I let the darkness cover me up like a cloud and as I started my descent I didn’t push it harder for the thrill. I rode slowly and with feeling, noticing every detail. Of every rock and contour of the trail. Of every doubt and insecurity in my stomach.
I navigated the twists and turns of the switchbacks and took care to shift weight accordingly, kill speed conservatively, and I imagined myself navigating the twists and turns in my own head in the same way. Carefully, taking my time, not rushing through them. Respecting them and not judging them.
Self-doubt. Turn.
Frustration. Lean.
Look ahead.
I thought about how a trail flows both ways and can have a very different character depending on the way you go, yet it’s still the same trail, with the same rocks and terrain you love some days and hate the next. People are like that too. We’re package deals. At my worst I’m moody, melodramatic, obsessive, and self-absorbed. But on the other side of the coin was passion, empathy, drive and creativity. Like every obstacle on this trail, all of these characteristics would always be with me, and whether that was for better or worse may just depend on which way I was riding that day. There would always be the darkness, but there was so much light too.
I think sometimes my family and friends wonder what it is I’m trying to prove with this bike racing stuff. And who knows, maybe they are right. Sometimes, when I am out there doing some six-hour ride on some remote trail where I am in way over my head, lost, struggling, frustrated – sometimes I wonder the same thing. What am I doing out here? What is wrong with me, that I have to make things so hard on myself?
But I know there’s also this. The smile stuck to my face on a long, ripping singletrack descent through the woods. The feeling of cleaning a climb that knocked me off my bike a year ago. The sweet sound of the crowd at the finish line, maybe even people waiting to shout your name, finally audible for the first time after hours of racing in the backcountry. And the way that riding teaches you about life because in so many ways life is like riding a bike. Neither life or riding are always easy, and you know that you wouldn’t have it any other way. Because sometimes you bleed and cry and wonder why you even woke and up tried today. But it just makes it that much more beautiful when you get there.

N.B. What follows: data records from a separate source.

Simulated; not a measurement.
{"formula": "LaInO3", "space_group": "Pnma", "property": "point defect", "of": {"defect": "Co on In's site"}, "method": {"name": "HSE06 supercell at one k-point, with the atoms held where r²SCAN left them after a search in PBEsol, and corrected for its size", "program": "VASP 6.6.1, with our DFT code for the band gap and the permittivities, and pydefect 0.10.1 for the correction", "known_error": "Twelve levels of V to Ni in five semiconductors, none an oxide or halide, lay 0.2 eV too near the valence band on average and up to 0.75."}, "notes": ["Charges from +4 to −2 were calculated, in a supercell of 80 atoms whose images lie 11.5 Å apart. There, at one mean-value k-point, away from Γ, VASP relaxed 32 defect structures with PBEsol, and then, with r²SCAN, the best at each charge that the defect held. A relaxation stops, often at its first step in the second functional, once it is predicted to gain under 4 meV more in the first or 8 meV in the second, and that gain is counted. One that runs out of steps may have up to 50 meV left. The size correction (after Kumagai and Oba) uses a static permittivity of 22 to 28 by axis.", "VASP then ran HSE06 on six of the defect's structures and on the perfect cell, with the atoms held. Those are the states that were stable in r²SCAN or might become so, and the hybrid hasn't tested any other charge. The valence-band top is the perfect cell's highest level, moved by r²SCAN's step from its k-point to the true top, and the gap of 4.3 eV is HSE06's by our DFT code.", "An electron that might trap itself beside it wasn't sought.", "The remaining notes are on the crystal's structure and ground state.", "The gap in r²SCAN is typically 20 to 30% too narrow, by our tests."], "caution": "Some of these results are doubtful; see the notes after them.", "values": {"stable_charges": null, "transition_levels": null}, "structure": {"cell": {"a": 5.95, "b": 8.251, "c": 5.735}, "sites": [["La", "4c", 0.0533, 0.25, 0.4845], ["In", "4a", 0, 0, 0], ["O", "4c", 0.4552, 0.25, 0.6129], ["O", "8d", 0.1983, 0.5597, 0.696]], "relaxed_in": "r²SCAN", "starting_structure": "a measured one from the Crystallography Open Database"}, "ground_state": {"method": "r²SCAN", "program": "our DFT code", "energy_above_hull_meV_per_atom": 0, "magnetic_order": "none"}, "notes_on_the_results": {"notes": ["Its levels in HSE06 aren't settled, since not every run finished soundly.", "Counting from the valence-band top, the study from r²SCAN's energies, in the same gap, has (+3/+2) at 0.28 eV; (+2/+1) at 0.69 eV; (+1/0) at 1.50 eV; (0/−1) at 2.19 eV.", "These further numbers aren't settled. By HSE06's own states, at +2, +1, 0, −1 and −2, (+2/+1) lies 0.13 eV above the valence-band top, (+1/0) lies 1.04 eV above the valence-band top and (0/−1) lies 1.44 eV above the valence-band top.", "The remaining notes are on the crystal's structure and ground state.", "Only estimates put some other structures of this formula higher, so one may still be lower. They rest partly on a stored DFT result in our DFT code's r²SCAN, and partly on structures that a learned potential relaxed, and DFT didn't."]}, "run_times": {"this_property": ["Our DFT code, r²SCAN single point (20 atoms, 36 k-points): 11 s on 4 vCPUs (Intel Xeon 6975P-C).", "Our DFT code, HSE06 single point with band energies (20 atoms, 24 k-points, bands at 2 k-points): 52 s on 16 vCPUs (AMD EPYC).", "Our DFT code, r²SCAN single point with band energies (20 atoms, 64 k-points, bands at 4 k-points): 9 s on 4 vCPUs (AMD EPYC 9R45).", "Our DFT code, r²SCAN DFPT Γ-point phonons, permittivity and Born charges with their ground state (20 atoms, 36 k-points, further k-points of its own for the field's response): 1.9 min on 4 vCPUs (AMD EPYC 9R45).", "pydefect, finite-size charge corrections, 42 runs: 2 to 3 s each on 4 vCPUs, summing to 91 s.", "Its runs, timed or not, include those on the perfect crystal, and the semilocal search for the defect's structures."]}}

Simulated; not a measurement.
{"formula": "ZnFe2O4", "space_group": "Fd-3m", "property": "the optical frequencies, with the atoms that move in each", "method": {"name": "lattice dynamics at Γ, starting from the crystal as relaxed in PBEsol", "program": "our DFT code", "run_in": "PBEsol", "as_run": ["Our DFT code calculated the vibrations at Γ by perturbation theory in PBEsol, for the relaxed crystal, in its magnetic order."], "in_general": "The harmonic frequencies at the zone centre of the primitive cell are calculated in the ground state's own method and magnetic order, for a metal or an insulator. They leave out the longitudinal shift, anharmonicity and the rest of the zone, so they can't show that a crystal is stable. Against 15 or more crystals' measurements, r²SCAN's and HSE06's highest frequency was typically 2 or 3% off, more if soft. Our DFT code gives the force constants, or VASP the forces on displaced atoms, from which our own scripts take them. The scripts impose the crystal's symmetry and the acoustic sum rule, and find the modes.", "caveats": ["The ground state's runs didn't search the filling of the open d or f shell, so a state of lower energy, perhaps with a gap, may have been missed."]}, "notes": ["Our DFT code calculated the vibrations at Γ by perturbation theory in PBEsol, for the relaxed crystal, in its magnetic order."], "structure": {"origin_choice": 2, "cell": {"a": 8.067}, "sites": [["Zn", "8a", 0.125, 0.125, 0.125], ["Fe", "16d", 0.5, 0.5, 0.5], ["O", "32e", 0.2633, 0.2633, 0.2633]], "relaxed_in": "PBEsol", "starting_structure": "a measured one from the Crystallography Open Database"}, "values": {"lowest_optical_vibration_at_Γ_in_cm⁻¹": 77, "highest_vibration_at_Γ_without_the_longitudinal_shift_in_cm⁻¹": 693}, "notes_on_the_results": {"notes": ["Optical vibrations at Γ in cm⁻¹, each with the element that has the largest share of its kinetic energy: 77 (×3, 50% Fe), 178 (×3, 94% Zn), 224 (×3, 77% Fe), 276 (×2, 90% Fe), 288 (×3, 51% Fe), 331 (89% Fe), 395 (×3, 100% O), 423 (×2, 100% O), 470 (×3, 98% O), 471 (×3, 77% O), 485 (×2, 90% O), 525 (×3, 62% O), 598 (×3, 96% O), 645 (×3, 83% O), 651 (89% O), 693 (100% O).", "Each element's frequency in cm⁻¹, if one of its atoms moved in every primitive cell, all in step, with the other atoms held, as a root mean square over sites and directions: Zn 215, Fe 321 and O 497. The root mean square of all the frequencies at Γ, with the three acoustic ones as zero, is 421 cm⁻¹."]}, "run_times": {"this_calculation": ["Our DFT code, PBEsol DFPT Γ-point phonons with their ground state (14 atoms, 9×9×9 k-mesh, spin-polarised): 7.1 min on 16 vCPUs (Intel Xeon)."]}}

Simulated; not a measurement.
{"formula": "Ba2SrAs4", "space_group": "Fdd2", "property": "Bader charges", "method": {"name": "r²SCAN+rVV10, with Bader's analysis of the density", "program": "our DFT code", "known_error": "In our tests on over 100 crystals, our DFT code's and VASP's mean charges of an element differed by 0.01 e in the median, and by about 0.3 e at most, in perchlorates, where our DFT code's match a calculation with all the electrons."}, "notes": ["Sites are numbered by element in the order of the structure's list, and are given only where an element's atoms differ by 0.05 e or more.", "A Bader charge is not an oxidation state: in a salt it's usually smaller, and in an alloy it also counts how the atoms share the space.", "Our own script averages the atoms' charges, and gives any maximum of the density on a bond between two like atoms of a non-metal or metalloid to those atoms."], "caution": "The crystal's structure or ground state is in some doubt; see the notes after the results.", "values": {"mean_charges_e": {"Ba": 1.31, "Sr": 1.43, "As": -1.01}, "charges_of_unlike_sites_e": {"As1": -0.8, "As2": -1.23}, "mean_basin_volumes_Å3": {"Ba": 28.3, "Sr": 21.2, "As": 35.5}}, "structure": {"cell": {"a": 15.409, "b": 18.753, "c": 6.078}, "sites": [["Ba", "16b", -0.0008, 0.168, 0], ["Sr", "8a", 0, 0, 0.5172], ["As", "16b", 0.0819, 0, 0.0145], ["As", "16b", 0.0943, 0.3287, 0.9967]], "relaxed_in": "r²SCAN+rVV10", "starting_structure": "a calculated one, made by putting other elements into a structure from the Materials Project or the Crystallography Open Database and relaxing it with the learned potential PET-OMat"}, "ground_state": {"method": "r²SCAN+rVV10", "program": "our DFT code", "energy_above_hull_meV_per_atom": 7, "magnetic_order": "none"}, "notes_on_the_results": {"notes": ["The remaining notes are on the crystal's structure and ground state.", "At its size, the gap in r²SCAN+rVV10 is typically 20 to 40% too narrow, by our tests, and can be under half the real one."]}, "run_times": {"this_property": ["Our DFT code, r²SCAN+rVV10 single point with Bader charges (14 atoms, 96 k-points): 82 s on 4 vCPUs (AMD EPYC)."]}}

I still can’t say I 100% understand why I do this stuff. I don’t think it really matters. I do know that I’m a better person because I do.
***
The tires scraped the sandy trail beneath me, and the bike swung below my body like a pendulum. And every turn brought me a little further out of the maze. I rolled through the metal gates of the trailhead onto the safe, wide open, welcome road. The weight was still there but I knew it would not last forever. I relaxed, sat up, and breathed.